Slashdot Mirror


User: exomondo

exomondo's activity in the archive.

Stories
0
Comments
7,276
First seen
Last seen
Profile
(view on slashdot.org)

Comments · 7,276

  1. Re:Apple == EVIL on Apple: an 'App Store' Is Not a Store For Apps · · Score: 1

    And while we're at it, why does Apple regularly get attacked on Slashdot for raping the English language by using the "app" instead of "application", if what you say is "Informative"?

    Probably because those attacking apple are morons who don't know the origins the word 'app'. The obvious response is to direct people to one of the many uses of 'app' prior to Apple's use of it.

  2. Re:Apple == EVIL on Apple: an 'App Store' Is Not a Store For Apps · · Score: 1

    Xerox can copyright a shortening of the term Xerography ("dry printing").

    But they haven't.

    Apple has been using the term and suffix .app since it bought NeXT.

    And many people used that term before that, what's your point?

    Microsoft copyrighted a network centric API called .Net and uses that suffix.

    No they didn't.

    Microsoft copyright a window manager called Windows. (recall that the original Windows was not really an OS but just a GUI window manager for DOS.)

    Windows is not a windows, it was a window manager, now an operating system. Whereas apple's App Store is an app store.
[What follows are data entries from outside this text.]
Calculated properties

| Compound | Functional | Remark | Result | expt. |
|---|---|---|---|---|
| Pmn21 Ag3PS4(010) on Fm-3m CaF2(111) | r²SCAN+rVV10 with HSE06 band edges | - | valence band step from the substrate to the film 3.96 eV; conduction band step from the substrate to the film -3.24 eV | - |
| Ag(111) on In2O3(0001) (corundum structure) | r²SCAN+rVV10 with HSE06 band edges | - | n-type Schottky barrier height 0.20 eV | Ag on In2O3: Schottky barrier for electrons 0.22 eV (single crystal, melt-grown, cleaved in ultrahigh vacuum) |
| rutile IrO2(100) on top of palmierite-type Sr3V2O8(01-12) | r²SCAN+rVV10 | this method failed a lab check: work of separation | work of separation per unit area 1.78 J m⁻² | - |
| Pm-3m LaSn3(110) on Pm-3m BaNbO3(110) | r²SCAN+rVV10 | - | work of separation per unit area 1.15 J m⁻²; shortest film–substrate distance 2.30 Å; contact potential difference (CPD) 0.28 eV | - |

| compound | symmetry | system | method | remark | result |
|---|---|---|---|---|---|
| short-circuited Pt(001)/PbTiO3(001)/Pt(001) capacitor with a tetragonal P4mm film | - | 17 cation planes thick, ending in TiO2, fcc Pt strained to fit the film, abrupt single-domain model | HSE06 band edges on the r2SCAN+rVV10 line-up | this method missed its lab check | n-type SBH (polarization away from the interface) 1.29 eV; electron Schottky barrier height with polarization pointing toward the interface 0.80 eV; hole injection barrier at the electrode from which the polarization points away 1.63 eV; p-type SBH (polarization into the interface) 2.12 eV |
| unsupported ultrathin film of alpha-phase Al2O3 (corundum, R-3c) consisting of 5 cation layers parallel to (0001) | - | indices in the a, b, c = 4.8, 4.8, 13.0 Å setting, adsorbate-free | r2SCAN+rVV10 | not checked against measurements | average cation Bader charge in cation layer 1 from the surface (averaged over both surfaces) 2.48 e; average cation Bader charge in cation layer 2 from the surface (averaged over both surfaces) 2.52 e; average cation Bader charge in cation layer 3 from the surface (averaged over both surfaces) 2.52 e |
| IrGe | Pnma, No. 62 | r2SCAN cell and atomic positions, with c > a > b | PBEsol + Boltzmann transport with a constant mean free path | the same calculation in r2SCAN missed its lab check; so anisotropic that a polycrystal's value can lie far from the mean | Hall carrier density at 295 K from the absolute value of the average Hall coefficient 4.32 ×10²² cm⁻³; Hall mobility at 295 K normalized to a 1 nm mean free path 1.30 cm2/V·s |
| m-HfO2 | - | Tc on Hf's site, net spin 1 μB at charge +2 and 2 μB at charge +1 | DFT (r2SCAN) | such values missed their lab check | emission FWHM at 0 K for electron capture in charge state +2 0.50 eV |
| gas-phase dissociative electron attachment e⁻ + Al(OiPr)3 → Al(OiPr)2 + OiPr⁻ | - | - | ωB97M-V//ωB97X-D3(BJ) | not checked against measurements | thermodynamic energy threshold E_thr at 0 K 3.36 eV |
| alpha-silicon nitride | P31c, No. 159 | substitutional C on the N site (CN), 2a site, CN = 3 (Si), d_avg = 1.73 Å | hybrid DFT (HSE06) | - | d_min(C–N), q = +1 1.65 angstrom; distance of the C atom from the lattice site, charge +1 0.60 angstrom; d_min(C–Si), q = 0 1.81 angstrom; distance of the C atom from the lattice site, charge 0 0.02 angstrom |
| tetragonal (P42/nmc) HfO2 with Al on 12.5% of the cation sites and compensating vacancies on 3.12% of the O sites | - | clamped to the polar phase's (111) plane at -2% biaxial strain, in its own lowest orientation, one quasi-random Hf28Al4O62 cell | r2SCAN+rVV10 | not checked against measurements; the tetragonal cell is distorted, and is tetragonal only on average | mean electronic dielectric constant 4.48 |
| amorphous gallium zinc oxide with an atomic Ga:Zn ratio of 1:2 | - | O atom (bonded to 3 Ga; 2.98 Å from the defect) at interstitial H (charge -1; as H on metal; nearest metals Zn at 1.6 Å, Zn at 1.7 Å, Zn at 2.9 Å, Ga at 3.0 Å and Zn at 3.2 Å) | HSE06 on r2SCAN geometries | such values missed their lab check; a learned potential made the glass; usually not the lowest form at this charge | ¹⁷O C_Q 6.24 MHz |
| H_i in a-In-Ga-Zn-O (In:Ga:Zn = 1:3:2) | - | -1 charge state, H–Ga and H–In bond lengths 1.77 and 1.91 Å, shortest H···O distance 2.54 Å | DFT (r2SCAN) | a learned potential made the glass; this method's wavenumbers just missed their lab check | harmonic ν_max of H 1503 cm^-1; H Bader charge -0.47 e |
| Si(001)-(2×1):H surface (termination intact outside the sites involved) | - | band of the antisymmetric Si-H stretch of SiH3 bonded to Ge (2 modes per cell) at the reacting site after the step SiH3CH3(g) → SiH3* + CH3* (at the two atoms of one dimer (bare Ge and bare Ge)), supercell cross-section 2.4 nm² | r2SCAN+rVV10 | the product may have lower forms | ω_harm (intensity-weighted mean) 2214 cm^-1; anharmonicity-corrected wavenumber (Morse model) 2137 cm^-1; ω_harm (D in place of H) 1600 cm^-1 |
| gas-phase dissociative electron attachment e⁻ + LaCl3(SMe2) → LaCl2(SMe2)⁻ + Cl | - | - | ωB97M-V//ωB97X-D3(BJ) | not checked against measurements; a ground state's spin is unsure | thermodynamic energy threshold E_thr at 0 K 4.91 eV |
| 2H-MoS2 | P63/mmc | Au on Mo's site | DD-RSH-CAM | - | q_max (stable charge states) 0.00 e |
| lone ruthenium (Ru) atom on free-standing pristine graphene, lattice stretched 2% in both in-plane directions | - | - | RPBE on r2SCAN+rVV10 geometries | the same calculation in r2SCAN+rVV10 missed its lab check | E_sheet + E_free atom − E_sheet+atom at the most stable site 1.17 eV |
| wurtzite-structure Al0.75Sc0.25N with 8.33% of its cation sites occupied by B | - | biaxially strained (+1%) (0001) film, single Al32Sc12B4N48 SQS, coherent polarization reversal through the layered hexagonal phase | DFT (LDA) | - | switched charge density along c divided by two (Ps) 115.3 μC/cm² |
| α-quartz silica | P3_221, No. 154 | C–O defect pair (C(Si)–O(i)), most stable geometry for each charge state | DD-r2SCAN | not checked against measurements | algebraically smallest eigenvalue of Pij, the elastic dipole tensor, in the 0 charge state (positive if the crystal expands) -9.6 eV; intermediate principal elastic dipole component, charge 0 (sign convention: positive = expansive) -5.4 eV; P1 in the 0 charge state (elastic dipole principal values ordered P1 ≥ P2 ≥ P3, positive for dilatation of the crystal) 10.6 eV |
| ionizing collision of an electron with a free TiCl(NH3) molecule producing Ti(NH3) + Cl⁺ + 2e | - | - | CCSD(T)//ωB97X-D3(BJ) | not checked against measurements; a ground state's spin is unsure | thermodynamic energy threshold E_thr at 0 K 17.58 eV |
| HfCl4 adsorbed on bare rutile TiO2(110) | - | coverage 0.87 per nm², intact | r2SCAN+rVV10 | at best metastable, as a reacted form is lower in r2SCAN+rVV10 | net charge of the adsorbed species by Bader partitioning 0.05 e; adsorption-induced change in vacuum level, ΔE_vac 1.18 eV |
| free-standing monolayer 1H-WSe2 with one Se vacancy in the upper face | - | in-plane supercell, number of atoms = 80 | HSE06+rVV10 on r2SCAN+rVV10 geometries | - | highest filled level relative to the vacuum (upper face) -5.60 eV; lowest empty level relative to the vacuum (upper face) -3.85 eV |
| gaseous SiF3Br | - | name: bromotrifluorosilane | r2SCAN-D4//ωB97X-D3(BJ) | not checked against measurements | adiabatic electron affinity 0.54 eV; VDE of the anion 2.79 eV |
| fluorosilicate glass (SiOF) with 7 atomic percent fluorine (model composition Si36F8O68) | - | one H2O molecule, transition-state structure in the ring of 7 Si and 7 O forming one cell's limiting constriction, whose centre lies 2.08 Å from the nearest atom of the undistorted network, shortest contact 2.17 Å from guest H to host O | r2SCAN+rVV10 | the glass is a bond-switching model; one of the path's saddles is unconfirmed, so the barrier may be too low | highest harmonic frequency from the guest-only partial Hessian 3850 cm^-1; ω_harm of the guest (2nd highest mode, fixed host) 3750 cm^-1; harmonic vibrational frequency of the guest's 3rd highest mode with the glass atoms frozen 1600 cm^-1; 4th highest harmonic frequency of the guest (host atoms fixed) 410 cm^-1; 5th highest harmonic frequency of the guest (host atoms fixed) 360 cm^-1; 6th highest harmonic frequency of the guest (host atoms fixed) 260 cm^-1 |
| pristine W(110) surface | - | reaction WF6 → WF5* + F* (dissociative adsorption), periodic surface cell, 1.13 nm² | transition-state theory on r2SCAN+rVV10 | this method missed its lab check on barriers; a barrierless path may exist | log10 k_ads→TS (k in s⁻¹) at 100 °C 11.1; log10 k_ads→TS (k in s⁻¹) at 200 °C 11.3; log10 k_ads→TS (k in s⁻¹) at 300 °C 11.5; log10 k_ads→TS (k in s⁻¹) at 400 °C 11.6 |
| amorphous indium gallium oxide with an atomic In:Ga ratio of 3:1 | - | Ga atom (with a share of the trapped electrons; neighbours O at 1.85, 1.87 and 1.97 Å; nearest metal Ga at 2.97 Å; 1.62 Å from the defect) at an O vacancy (charge 0; the missing O was bonded to 2 In and 1 Ga; nearest metals Ga at 1.6 Å, In at 2.0 Å, In at 2.2 Å, Ga at 3.0 Å and In at 3.5 Å) | DFT (r2SCAN) | such values missed their lab check; a learned potential made the glass | ⁷¹Ga quadrupolar coupling constant C_Q 15.2 MHz; asymmetry parameter η of the electric field gradient tensor 0.50 |
| cyclo[C(C(CH2)2)CH(O)CHC(CH2)CHCH]* on Ru(0001) | - | - | rev-vdW-DF2 | - | net charge of the adsorbed species by Bader analysis -1.17 e; adsorption-induced work function shift Δφ for a surface area of 1.59 nm² per adsorbate -0.67 eV; highest harmonic wavenumber of the adsorbate 3092 cm^-1 |
| O_i in a-Ga-Zn-O (Ga:Zn = 5:1) | - | at a site where it rests at charge 0 as a peroxide ion, with O bonded to Ga at 1.90 Å, and O bonded to Ga at 1.92 Å, Ga at 2.01 Å, Fermi level at the conduction band minimum, against ½O2 | DD-PBE0 | a learned potential made the glass; not checked against measurements, and a related check on crystals missed; one site in one model | E^f (q = 0) 1.25 eV; E^f (q = -2) -3.04 eV |
| O-deficient site (V_O) with added H close to the a-HfO2/a-InGaZn4O7 interface | - | 2.7 Å deep in a-InGaZn4O7, measured from interface 1 | DFT (r2SCAN) | one site in one model; includes a wider rearrangement of the stack; a lower structure may be missing; the passivant doesn't stay bonded at the defect; not checked against measurements | binding energy Eb referenced to an isolated H atom, positive for a bound state, for the Fermi level at the valence band maximum of amorphous InGaZn4O7 4.29 eV; energy required to remove the H atom to a free atom, with the Fermi level at midgap of amorphous InGaZn4O7 3.63 eV; binding energy of H relative to a free H atom (positive if bound), Fermi level at the CBM of amorphous InGaZn4O7 2.97 eV |
| gas-phase reaction AsH2(tBu) + NH3 → AsH2(NH2) + isobutane | - | - | PBE0-D3(BJ) | - | absolute wavenumber of the transition state's imaginary normal mode 641 cm^-1; d(N-H) of the breaking bond in the transition state 1.102 angstrom; d(As-C) of the breaking bond in the transition state 2.647 angstrom; forming C-H bond length in the transition state 1.731 angstrom; forming As-N bond length in the transition state 2.020 angstrom |
| AlOs | Pm-3m, No. 221 | no grain boundaries, completely diffuse surface scattering, orientation average | PBEsol + a Boltzmann size-effect model | not checked against measurements; its bulk resistivity comes from a calculation that missed its lab check | ρ_film (5 nm, 295 K) 11.7 μΩ·cm; ρ_film (10 nm, 295 K) 8.95 μΩ·cm; ρ_film (20 nm, 295 K) 7.50 μΩ·cm; ρ_film (50 nm, 295 K) 6.66 μΩ·cm |
| a single Cu adatom on Ta(110) with Al in a quarter of its top layer | - | - | r2SCAN+rVV10 | not checked against measurements; the added element's arrangement is assumed | lowest-barrier direction's hop activation energy 0.533 eV |
| a shorted capacitor of wurtzite AlN (0001) between Al-ended NiAl(001) electrodes | - | 8 cation planes thick, CsCl-type NiAl strained to fit the film, abrupt single-domain model, planes counted from the interface that the polarization points away from | r2SCAN+rVV10 | not checked against measurements; the electrode is strained by up to 6.0% | layer-averaged cation Bader charge (cation layer 1) 2.39 e; layer-averaged cation Bader charge (cation layer 2) 2.40 e; layer-averaged cation Bader charge (cation layer 3) 2.40 e; layer-averaged cation Bader charge (cation layer 4) 2.40 e; layer-averaged cation Bader charge (cation layer 5) 2.40 e; layer-averaged cation Bader charge (cation layer 6) 2.40 e |
| gaseous MoF⁺ | - | quintet, cation of: molybdenum monofluoride | ωB97X-D3(BJ) | - | Mo–F distance 1.833 angstrom |
| the reaction SiF2CH3* → CH3* + SiF2* on Ru/Si-terminated CsCl-type RuSi(110) | - | - | optB88-vdW//rev-vdW-DF2 | not checked against measurements | energy of reaction with all species adsorbed separately 0.62 eV |
| amorphous InGaZnO4 quenched at 270 K/ps | - | O atom (bonded to 2 In and 2 Ga; 3.80 Å from the defect) at interstitial H (charge +1; as a hydroxyl; nearest metals Zn at 2.4 Å, Zn at 2.5 Å, Zn at 2.6 Å, Ga at 2.6 Å and In at 2.6 Å) | DFT (r2SCAN) | such values missed their lab check; a learned potential made the glass | ¹⁷O C_Q 3.24 MHz; asymmetry parameter η of the electric field gradient tensor 0.27 |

    Just because someone used a slang term "killer app" does not mean the slang can't be copyrighted.

    Go ask Yahoo if Yahoo is copyrighted.

    I don't think you know what copyright is.

  3. Re:Demographic Shock on Has the Console Arms Race Stalled? · · Score: 1

    I haven't played my Wii in several months and do not plan to anytime soon, if I can smuggle it away from the GF I will probably sell it off cheap to a family who eats that crap right up.

    sounds like you have a pretty hip grandfather if he's into Wii gaming

    In case you couldn't tell I'm a PC gamer, which seems to be the only remaining platform for deep and intricate games.

    Like what?

  4. Re:Really? on Windows 8 ARM Will Not Support Legacy Software · · Score: 1

    Open source, conversely, has a complete software stack for many architectures - and most of that is written in C or C++! Why can't closed source achieve the same?

    What makes you think they don't? The 2 most popular closed source OSes families have worked across multiple hardware platforms plenty of times.

  5. Re:Really? on Windows 8 ARM Will Not Support Legacy Software · · Score: 1

    I would beg to differ with regard to Rosetta not working with anything complicated, and I have a perfect example - Mac Office 2004 on a Core Duo Macbook Pro, verses iWork Numbers on the same platform.

    I had a spreadsheet with about 200 data points, of which I wanted to make three graphs

    By 'complicated' he doesn't mean just doing basic number crunching lots of times, he means things like applications that take advantage of the kernel extensions and the like, things that use advanced low-level features.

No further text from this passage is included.